Generative Dataset Distillation Based on Self-knowledge Distillation
Longzhen Li, Guang Li, Ren Togo, Keisuke Maeda, Takahiro Ogawa, Miki Haseyama
TL;DR
This work tackles the high data and computational costs of training large models by introducing a generative dataset distillation framework that leverages self-knowledge distillation and distribution matching. A logits standardization step is applied prior to distribution matching to ensure consistent logit ranges, improving the fidelity of the synthetic data. Across MNIST, Fashion-MNIST, and CIFAR-10, the approach outperforms state-of-the-art distillation methods and demonstrates strong cross-architecture generalization. The findings suggest that combining GAN-based generation with robust logit-based distribution alignment yields more efficient and portable distillation for diverse architectures.
Abstract
Dataset distillation is an effective technique for reducing the cost and complexity of model training while maintaining performance by compressing large datasets into smaller, more efficient versions. In this paper, we present a novel generative dataset distillation method that can improve the accuracy of aligning prediction logits.

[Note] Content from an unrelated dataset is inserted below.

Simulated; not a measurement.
{"formula": "Sr2Ag6InGa", "space_group": "C2/m", "property": "plasma frequency and Fermi velocity", "method": {"name": "r²SCAN", "program": "The DFT code and BoltzTraP2 26.3.1", "known_error": "In our tests on 28 metals, its plasma frequencies missed the measured ones by 13% in the median and were mostly too high, most of all in the magnets Fe and FeSn, at 1.7 and 2.6 times the measured."}, "notes": ["BoltzTraP2 interpolated the bands from 4778 irreducible k-points. The sums over the Fermi surface are at 300 K, without spin–orbit coupling. The plasma frequency is Drude's, unscreened. All electrons are taken to have one mean free path λ, which isn't calculated. Correlations that make electrons heavier are left out."], "structure": {"cell": {"a": 12.829, "b": 5.748, "c": 8.99, "beta": 131.83}, "sites": [["Sr", "4i", 0.2535, 0, 0.7971], ["Ag", "4i", 0.2517, 0, 0.4065], ["Ag", "8j", 0.0124, 0.2516, 0.2718], ["In", "2a", 0, 0, 0], ["Ga", "2d", 0, 0.5, 0.5]], "relaxed_in": "r²SCAN", "starting_structure": "a calculated one from the Alexandria database"}, "values": {"plasma_frequency_eV": 3.85, "rms_fermi_velocity_1e5_m_per_s": 6.7, "resistivity_times_mean_free_path_1e-16_ohm_m2": 23.6, "lowest_plasma_frequency_eV": 3.63, "highest_plasma_frequency_eV": 4.19, "resistivity_times_mean_free_path_along_best_axis_1e-16_ohm_m2": 20.1, "resistivity_times_mean_free_path_along_worst_axis_1e-16_ohm_m2": 28.3}, "ground_state": {"method": "r²SCAN", "program": "dft", "energy_above_hull_meV_per_atom": 103, "magnetic_order": "none"}, "notes_on_the_results": {"notes": ["The plasma frequency is 4.19 eV at 5° from c, 3.70 at 5° from the normal to the bc plane and 3.63 along b, with a root mean square of 3.85. On their own k-mesh, these sums have 0.31 states per eV and atom at the Fermi level.", "The resistivity times λ is 20.1 × 10⁻¹⁶ Ω m² at 6° from c, 23.7 at 6° from the normal to the bc plane and 28.3 along b, with a harmonic mean of 23.6."]}, "run_times": {"this_property": ["r²SCAN single point with band energies, 14 runs (10 atoms, 180 k-points): from 14 s (bands at 242 k-points) to 70 s (bands at 320 k-points) on 16 vCPUs, summing to 7.5 min.", "BoltzTraP2, band interpolation and Boltzmann transport, 4 runs (10 atoms, 6 bands): from 5 s (95 irreducible k-points) to 41 s (1,721 irreducible k-points) on 4 vCPUs, summing to 61 s.", "BoltzTraP2, band interpolation and Boltzmann transport (10 atoms, 6 bands, 4,778 irreducible k-points): 52 s on 32 vCPUs (AMD EPYC).", "Together these used 2.5 vCPU-hours."]}}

Our approach integrates self-knowledge distillation to achieve more precise distribution matching between the synthetic and original data, thereby capturing the overall structure and relationships within the data. To further improve the accuracy of alignment, we introduce a standardization step on the logits before performing distribution matching, ensuring consistency in the range of logits. Through extensive experiments, we demonstrate that our method outperforms existing state-of-the-art methods, resulting in superior distillation performance.